■ **YOUR GOAL**
From the entries below, please output exactly the lines starting at the one containing "A: The elastic constant (C11)" and ending at the one containing "formula, symmetry, functional, bulk", both included.

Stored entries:
---*---

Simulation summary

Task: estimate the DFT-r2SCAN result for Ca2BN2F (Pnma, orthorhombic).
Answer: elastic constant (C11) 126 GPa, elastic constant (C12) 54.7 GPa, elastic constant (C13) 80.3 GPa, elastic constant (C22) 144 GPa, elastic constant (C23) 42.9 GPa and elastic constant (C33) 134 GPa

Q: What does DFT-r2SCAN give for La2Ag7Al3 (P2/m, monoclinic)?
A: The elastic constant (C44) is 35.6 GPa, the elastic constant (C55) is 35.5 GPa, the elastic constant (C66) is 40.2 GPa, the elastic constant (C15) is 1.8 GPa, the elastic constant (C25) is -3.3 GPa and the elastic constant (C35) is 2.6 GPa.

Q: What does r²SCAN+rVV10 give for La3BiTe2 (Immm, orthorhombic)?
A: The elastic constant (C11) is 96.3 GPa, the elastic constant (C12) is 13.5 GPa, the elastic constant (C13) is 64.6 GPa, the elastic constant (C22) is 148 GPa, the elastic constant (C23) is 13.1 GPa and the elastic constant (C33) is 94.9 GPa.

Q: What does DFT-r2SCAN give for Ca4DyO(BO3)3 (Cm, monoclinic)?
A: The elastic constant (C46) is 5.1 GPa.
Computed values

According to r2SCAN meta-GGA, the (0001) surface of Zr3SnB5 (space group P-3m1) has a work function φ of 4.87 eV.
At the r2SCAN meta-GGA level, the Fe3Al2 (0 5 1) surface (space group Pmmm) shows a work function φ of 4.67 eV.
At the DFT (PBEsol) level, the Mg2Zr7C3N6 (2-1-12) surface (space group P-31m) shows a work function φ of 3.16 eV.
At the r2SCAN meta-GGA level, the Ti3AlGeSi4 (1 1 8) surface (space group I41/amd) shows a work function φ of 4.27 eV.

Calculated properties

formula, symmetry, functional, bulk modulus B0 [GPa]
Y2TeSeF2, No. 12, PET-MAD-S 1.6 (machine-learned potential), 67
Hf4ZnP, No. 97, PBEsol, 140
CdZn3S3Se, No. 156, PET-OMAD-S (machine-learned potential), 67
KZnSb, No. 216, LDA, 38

---*---

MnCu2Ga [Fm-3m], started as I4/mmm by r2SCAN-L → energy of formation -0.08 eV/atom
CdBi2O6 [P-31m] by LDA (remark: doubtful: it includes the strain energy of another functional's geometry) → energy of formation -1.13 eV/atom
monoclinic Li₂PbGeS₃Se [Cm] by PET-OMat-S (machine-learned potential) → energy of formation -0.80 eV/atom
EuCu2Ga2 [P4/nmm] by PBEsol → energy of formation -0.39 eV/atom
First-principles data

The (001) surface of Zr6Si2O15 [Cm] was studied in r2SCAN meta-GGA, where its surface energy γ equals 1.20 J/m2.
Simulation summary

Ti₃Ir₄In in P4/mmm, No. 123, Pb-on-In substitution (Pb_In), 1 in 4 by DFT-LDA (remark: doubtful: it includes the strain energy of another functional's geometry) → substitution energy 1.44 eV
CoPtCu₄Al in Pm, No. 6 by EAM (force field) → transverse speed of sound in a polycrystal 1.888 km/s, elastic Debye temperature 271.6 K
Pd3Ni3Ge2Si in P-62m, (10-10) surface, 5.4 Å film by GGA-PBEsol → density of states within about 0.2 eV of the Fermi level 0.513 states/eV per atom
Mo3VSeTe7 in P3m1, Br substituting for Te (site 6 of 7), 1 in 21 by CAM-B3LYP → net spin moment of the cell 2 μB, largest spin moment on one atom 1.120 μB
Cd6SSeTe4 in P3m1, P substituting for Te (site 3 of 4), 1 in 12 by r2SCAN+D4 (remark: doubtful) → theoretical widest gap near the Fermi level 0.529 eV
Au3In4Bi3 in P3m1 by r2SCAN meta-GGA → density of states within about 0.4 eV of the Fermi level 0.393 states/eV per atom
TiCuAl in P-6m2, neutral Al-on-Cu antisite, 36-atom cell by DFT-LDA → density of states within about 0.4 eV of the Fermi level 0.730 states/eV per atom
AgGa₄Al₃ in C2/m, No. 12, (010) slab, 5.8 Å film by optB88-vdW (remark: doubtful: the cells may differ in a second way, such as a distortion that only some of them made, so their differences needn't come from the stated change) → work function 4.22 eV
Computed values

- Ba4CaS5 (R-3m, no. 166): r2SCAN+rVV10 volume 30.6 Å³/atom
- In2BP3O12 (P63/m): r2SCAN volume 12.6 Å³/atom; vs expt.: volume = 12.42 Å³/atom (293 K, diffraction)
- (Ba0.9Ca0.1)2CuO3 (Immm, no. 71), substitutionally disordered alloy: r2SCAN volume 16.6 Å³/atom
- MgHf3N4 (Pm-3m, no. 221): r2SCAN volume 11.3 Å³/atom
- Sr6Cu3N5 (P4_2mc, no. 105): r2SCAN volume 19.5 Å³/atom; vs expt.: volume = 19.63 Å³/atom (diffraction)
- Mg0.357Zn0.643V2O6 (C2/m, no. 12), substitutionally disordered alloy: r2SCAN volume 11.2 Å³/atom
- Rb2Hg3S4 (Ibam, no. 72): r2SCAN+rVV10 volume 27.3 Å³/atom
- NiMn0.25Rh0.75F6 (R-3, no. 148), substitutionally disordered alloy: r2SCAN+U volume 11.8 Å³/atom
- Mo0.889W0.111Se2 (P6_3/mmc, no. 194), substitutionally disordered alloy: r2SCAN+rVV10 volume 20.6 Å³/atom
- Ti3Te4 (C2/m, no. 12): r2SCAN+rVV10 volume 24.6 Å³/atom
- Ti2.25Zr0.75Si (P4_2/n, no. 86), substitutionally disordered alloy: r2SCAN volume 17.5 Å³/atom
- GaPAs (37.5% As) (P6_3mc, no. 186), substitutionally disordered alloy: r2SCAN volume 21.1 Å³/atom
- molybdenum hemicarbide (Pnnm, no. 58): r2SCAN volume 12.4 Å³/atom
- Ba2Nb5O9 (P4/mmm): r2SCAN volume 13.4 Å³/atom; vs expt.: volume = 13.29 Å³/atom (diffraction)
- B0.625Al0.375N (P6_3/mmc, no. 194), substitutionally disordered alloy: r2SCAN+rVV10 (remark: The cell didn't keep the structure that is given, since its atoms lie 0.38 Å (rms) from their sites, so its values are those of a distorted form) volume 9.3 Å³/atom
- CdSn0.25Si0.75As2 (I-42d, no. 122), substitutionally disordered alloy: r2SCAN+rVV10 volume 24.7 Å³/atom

---*---

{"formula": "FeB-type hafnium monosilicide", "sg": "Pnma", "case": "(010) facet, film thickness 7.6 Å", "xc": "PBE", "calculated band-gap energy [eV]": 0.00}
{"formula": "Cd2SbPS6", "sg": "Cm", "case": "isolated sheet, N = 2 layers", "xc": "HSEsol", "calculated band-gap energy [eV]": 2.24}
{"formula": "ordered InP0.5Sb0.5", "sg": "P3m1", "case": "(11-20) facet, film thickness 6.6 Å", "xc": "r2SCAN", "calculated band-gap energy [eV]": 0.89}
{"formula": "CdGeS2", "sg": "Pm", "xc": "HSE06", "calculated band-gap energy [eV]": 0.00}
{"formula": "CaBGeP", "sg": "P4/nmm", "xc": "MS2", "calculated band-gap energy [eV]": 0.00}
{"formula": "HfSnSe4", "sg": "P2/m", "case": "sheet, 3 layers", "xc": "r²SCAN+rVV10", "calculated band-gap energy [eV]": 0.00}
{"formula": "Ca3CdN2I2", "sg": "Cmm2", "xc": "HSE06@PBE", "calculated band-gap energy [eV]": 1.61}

---*---

■ **RESULT FOR THIS EXERCISE**
A: The elastic constant (C11) is 96.3 GPa, the elastic constant (C12) is 13.5 GPa, the elastic constant (C13) is 64.6 GPa, the elastic constant (C22) is 148 GPa, the elastic constant (C23) is 13.1 GPa and the elastic constant (C33) is 94.9 GPa.

Q: What does DFT-r2SCAN give for Ca4DyO(BO3)3 (Cm, monoclinic)?
A: The elastic constant (C46) is 5.1 GPa.
Computed values

According to r2SCAN meta-GGA, the (0001) surface of Zr3SnB5 (space group P-3m1) has a work function φ of 4.87 eV.
At the r2SCAN meta-GGA level, the Fe3Al2 (0 5 1) surface (space group Pmmm) shows a work function φ of 4.67 eV.
At the DFT (PBEsol) level, the Mg2Zr7C3N6 (2-1-12) surface (space group P-31m) shows a work function φ of 3.16 eV.
At the r2SCAN meta-GGA level, the Ti3AlGeSi4 (1 1 8) surface (space group I41/amd) shows a work function φ of 4.27 eV.

Calculated properties

formula, symmetry, functional, bulk modulus B0 [GPa]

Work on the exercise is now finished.